Now, one of the main attractions is a "Safari Drive", where you drive slowly around the park, seeing all kinds of different animals. Quite often you would come to a standstill as a car in front would stop, and bring out a camera to take photos of the rhino, or springbok, or whatever was in the vicinity. It's all very good, although when you're stuck behind a car because they're spending five minutes looking at an ostrich, and you've already seen half a dozen, it's a little tiresome.
Anyway, on the Safari Drive one exhibit of particular note is the baboon enclosure. You are given two routes to drive on the Safari Drive, one outside the baboon enclosure (also known as "THE SAFE ROUTE") and one where you actually drive inside the enclosure.
Everyone picks the latter, although I suspect, this is without the complete and unreserved agreement of the owner of the car, who will have read the sign that says "Warning - The Baboons WILL damage YOUR car!!" and is thinking to themselves that maybe, just once, the safe route might be a wiser choice.
So, you go into the enclosure, and baboons climb on your car, and jump from car to car, and they're great fun.
And, as has happened to my car both times I've been there, they try to rip bits off your car.
Sometimes they go for rubber door seals, sometimes it's windscreen wipers. On my car they particularly like the windscreen sprayers, they like to gnaw them off and then sit there chewing them, as though they're trying an unusual branding of chewing tobacco. Now, I've been very fortunate that on both occasions I've got the sprayers back and been able to fit them back on my car, but I can understand that some drivers might get a certain amount of joy at the sight when they leave the enclosure.

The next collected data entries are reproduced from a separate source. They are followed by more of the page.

* LiBSe2 (I-42d), -1.5% strain along the [001] axis, no transverse cell relaxation: DFT (PBEsol) mean electron effective mass 0.39 m_e
* C10H14O4Pt (P-1), -0.8% biaxial strain in the (001) plane: HSE06+D3 mean electron effective mass 2.33 m_e
* Y6WO12 (R-3), under uniaxial strain of +1% in the [0001] direction: DFT (r2SCAN) (remark: doubtful) mean electron effective mass 5.97 m_e
* SO3 (P21/c), sheared by +2.25% between the [001] and [010] axes: optB88-vdW mean electron effective mass 1.35 m_e
* Cs2AgBiBr6 (Fm-3m): DFT (LDA) mean electron effective mass 0.27 m_e
* C14H12Br4 (P-1), at 0.5 GPa: HSE06+D3 mean electron effective mass 1.02 m_e
* Al4CO4 (Cmc21), (001) plane strained biaxially by +1%: DFT (r2SCAN) mean electron effective mass 0.39 m_e
* LaInS2 (R-3m), at 1.5 GPa: hybrid DFT (HSE06) mean electron effective mass 0.95 m_e
* ZnO (P3m1), (0001) plane strained biaxially by +3.6%: r2SCAN+D3(BJ) mean electron effective mass 0.18 m_e; vs lab value: unstrained ZnO (P63mc): electron mass = 0.24 m_e (298 K)
* TiAlTa2O8 (I-4), fixed YAlTa2O8 cell: DFT (r2SCAN) (remark: doubtful) mean electron effective mass 2.30 m_e
* Ga2S2Te (I41md), +1% strain along the [100] axis, no transverse cell relaxation: hybrid DFT (HSE06) (remark: doubtful) mean electron effective mass 0.43 m_e
* SrCaCu4O4 (I-4m2), +4.5% shear strain between [100] and [001]: DFT (PBEsol) mean electron effective mass 0.26 m_e
* NaSrRhF6 (P312), (0001) plane strained biaxially by +1.6%: hybrid DFT (HSE06) (remark: doubtful) mean electron effective mass 4.26 m_e
* C6H10S2 (P21/c), (001) plane strained biaxially by +1.5%: HSE06+D3 mean electron effective mass 0.89 m_e
* CBr3F (Pnma): r2SCAN+D3(BJ)+SOC (remark: doubtful) mean electron effective mass 1.51 m_e
* HfZrSnS6 (R-3): SOGGA11 mean electron effective mass 0.59 m_e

First-principles data

Crystal & Symmetry & Case & Functional & Density of electronic states g(E) within roughly 0.2 eV on either side of the Fermi level [states/eV per atom] \\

Because when you leave the enclosure, there are two park keepers stood at the exit, entrusted with the important job of ensuring that the baboons don't escape.
And they each have equipment to help them with this endeavour - equipment, which can be best described, as long hefty sticks, ideal for sweeping baboons off car roofs.
Certainly the first time I drove round the exhibit, and I had three baboons on my car, who were doing their best to not only eat my windscreen sprayers but also yank out the rubber pipe that delivers water to the sprayer, the arrival of the two guys with clubs was enough to make the baboons drop the bits of my car they were eating and run away, no doubt anticipating a swing of a heavy stick in their direction.
I'm curious to imagine the job advert for the baboon enclosure. It would go something like this, I like to imagine:
Wanted: Safari Park Warden Level 1 (Baboon Enclosure). We are looking for people enthusiastic and knowledgeable about wildlife. Successful applicants must have good front line customer service skills, and be at all times friendly and presentable. Applications from baseball players are particularly welcomed.
Alternatively, perhaps they just send someone down to the car park looking for people nursing baboon-damaged cars fresh from the Safari Drive experience, and ask if they fancy volunteering for an hour or so. I imagine that they'd have some takers.